Just like the industrial future didn’t just turn up out of the blue to surprise our pre-industrial ancestors, and the digital future was built through the ceaseless work of researches and engineers in an analog era, our future is being built today, through our choices and our investments in it. But just how ambitious a future are we building?
It is easy to talk about the future as a simple extension of today. We’ve gotten used to digitalization and the automation of everything, so we assume the future is digital. We’ve talked to Siri and Alexa, so we see a future filled with artificial intelligences. Whilst this might not be untrue, as such, it is also limiting in at least two ways. One, we often fail to see things that do not fit this tidy storyline. Innovation history is filled with cases where we missed revolutionary changes because we were too busy looking at familiar developments. Two, we get too caught up in the technologies we track to think properly about what changes they, or other, untracked ones, might bring.
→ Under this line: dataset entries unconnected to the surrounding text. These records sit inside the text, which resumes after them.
Estimated by a model fitted to DFT

At the surrogate r²SCAN+rVV10 level, the Sn (110)/PdP2O6 (010) interface (remark: this method failed a lab check: work of separation) shows a work per unit area to separate the interface into two free surfaces of 0.68 J m-2.

According to surrogate r²SCAN+rVV10, the Al (110)/CdBr2 (0001) [4H polytype] interface (remark: this method failed a lab check: work of separation) has a work per unit area to separate the interface into two free surfaces of 0.25 J m-2.

At the surrogate r²SCAN+rVV10 level, the TaNi2 (001)/Nb (110) interface shows a work per unit area to separate the interface into two free surfaces of 4.52 J m-2.

According to surrogate r²SCAN+rVV10, the BeO (11-20)/GaF3 (0001) interface has a work per unit area to separate the interface into two free surfaces of 0.82 J m-2.

At the surrogate r²SCAN+rVV10 level, the NbTe4 (100)/Co2AlSi2 (11-20) interface shows a work per unit area to separate the interface into two free surfaces of 1.05 J m-2.

At the surrogate r²SCAN+rVV10 level, Ir (001) on a TiAl-ended Ti3AlN (111) substrate (remark: this method has passed no lab check, and failed one on pairs that react) shows a reversible work per unit area to separate the interface into two free surfaces of 6.53 J m-2.

According to surrogate r²SCAN+rVV10, the ScS (100)/VB (010) interface has a work per unit area to separate the interface into two free surfaces of 2.38 J m-2.

At the surrogate r²SCAN+rVV10 level, the CoGe2 (201)/Pd5B2 (100) interface shows a work per unit area to separate the interface into two free surfaces of 2.66 J m-2.

According to surrogate r²SCAN+rVV10, the BeSe (110)/CdUO4 (010) interface has a work per unit area to separate the interface into two free surfaces of 0.73 J m-2.

According to surrogate r²SCAN+rVV10, the In4Sn3O12 (01-1)/hexagonal MoTe2 (0001) interface has a work per unit area to separate the interface into two free surfaces of 0.53 J m-2.

At the surrogate r²SCAN+rVV10 level, the NbRuSb (110)/BaS (100) interface shows a work per unit area to separate the interface into two free surfaces of 0.9 J m-2.

At the surrogate r²SCAN+rVV10 level, Fm-3m Pb(110) on Pnma PtSi(011) shows a work per unit area to separate the interface into two free surfaces of 1.37 J m-2.

According to surrogate r²SCAN+rVV10, the AuSn (10-11)/SnF4 (001) interface (remark: this method failed a lab check: work of separation) has a work per unit area to separate the interface into two free surfaces of 0.41 J m-2.

According to surrogate r²SCAN+rVV10, P-6m2 TaN(10-10) on Pm-3m RuAl(100) has a work per unit area to separate the interface into two free surfaces of 4.68 J m-2.

According to surrogate r²SCAN+rVV10, R-3m KErS2(10-14) on Pm-3m BaSnO3(100) has a work per unit area to separate the interface into two free surfaces of 1.68 J m-2.

According to surrogate r²SCAN+rVV10, the Co2MnGe (110)/Sb2Se3 (100) interface (remark: this method failed a lab check: work of separation) has a work per unit area to separate the interface into two free surfaces of 1.68 J m-2.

Today, we often speak of how “digitalization” or “AI” will change “everything”. But do we really understand how such changes work? I would propose that there are at least three kinds of change, three dimensions in which today’s developments grow our tomorrow.
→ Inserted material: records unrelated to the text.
Estimates for ideal, clean interfaces

Within estimated r2SCAN+rVV10, orthorhombic silver metasilicate (010) covered by tetragonal tantalum dioxide (110) (remark: this method failed a lab check: work of separation) is found to have a work per unit area to separate the interface into two free surfaces of 1.66 J/m^2.

Within estimated r2SCAN+rVV10, hexagonal cadmium selenide (11-20) covered by cubic TmAu(110) (remark: this method failed a lab check: work of separation) is found to have a work per unit area to separate the interface into two free surfaces of 1.43 J/m^2.

tetragonal tantalum phosphide (101) covered by P-Ti3AlC(111) was studied in estimated r2SCAN+rVV10, where its work per unit area to separate the interface into two free surfaces equals 3.93 J/m^2.

cubic calcium(100) covered by body-centered cubic sodium(100) was studied in estimated r2SCAN+rVV10, where its work per unit area to separate the interface into two free surfaces equals 0.57 J/m^2.

Within estimated r2SCAN+rVV10, B1 lithium fluoride (100) covered by monoclinic Bi2In4S9(100) is found to have a work per unit area to separate the interface into two free surfaces of 0.17 J/m^2.

Within estimated r2SCAN+rVV10, Pm-3m TmAu(111) on P63/mmc V2AlC(0001) is found to have a work per unit area to separate the interface into two free surfaces of 3.21 J/m^2.

Within estimated r2SCAN+rVV10, rhombohedral cadmium chloride (0001) covered by tetragonal silver gallium selenide (110) is found to have a work per unit area to separate the interface into two free surfaces of 0.17 J/m^2.

Within estimated r2SCAN+rVV10, I4/mmm In(110) on Im-3m V(110) is found to have a work per unit area to separate the interface into two free surfaces of 2.7 J/m^2.

Within estimated r2SCAN+rVV10, cubic gallium arsenide (110) covered by cubic ruthenium aluminide (110) (remark: this method failed a lab check: work of separation) is found to have a work per unit area to separate the interface into two free surfaces of 2.22 J/m^2.

CsCl-type TiTc(110) covered by fcc copper(111) was studied in estimated r2SCAN+rVV10, where its work per unit area to separate the interface into two free surfaces equals 3.95 J/m^2.

tetragonal cadmium diarsenide (100) covered by monoclinic Zn3Mo2O9(001) was studied in estimated r2SCAN+rVV10, where its work per unit area to separate the interface into two free surfaces equals 0.53 J/m^2.

Within estimated r2SCAN+rVV10, γ-Ca2GeO4(101) covered by tetragonal Ta4N5(100) (remark: this method failed a lab check: work of separation) is found to have a work per unit area to separate the interface into two free surfaces of 1.62 J/m^2.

One is scale. This is the one we’re most used to. We used to be able to send letters to thousands of people, today we can affect a few hundred million with a well executed Facebook-campaign. We used to be able to build ships only so big, whereas contemporary materials and engineering have made entirely new size-classes possible. This is usually how we view the development of innovation, but it’s only one dimension.
Are we really creating innovations that focus on better lives?
A far more interesting one is impact. Are we creating innovations that go beyond bigger and faster, but instead focus on better – better lives, a better planet? This represents a far more ambitious goal than merely shouting more loudly or beating speed or size records, and instead asks for why we are innovating and what kind of world we’re building.
To this comes the third dimension, namely reach. Whilst impact alone is good, it can also be fleeting. Are we creating impact in the short run, or building something that can start a revolution with long-term effects? Are we more focused on what looks good in the next PR-push, or creating a legacy?
Truly great innovations, the kind that build grand futures, manage to hit all three of these – they go big, they make an impact, and this impact extends beyond the field it emerges in. Still, a lot of the things we focus on today may hit none of these, instead opting for just a slightly better bottom line. As a result we need less talk about sexy technologies, and more talk about whether a new solution or a new way of thinking can be both bigger, have ten times the impact, and start the ball rolling on something truly ambitious. Then, and only then, we will be moving away from innovation for innovations sake, and towards creating a better future.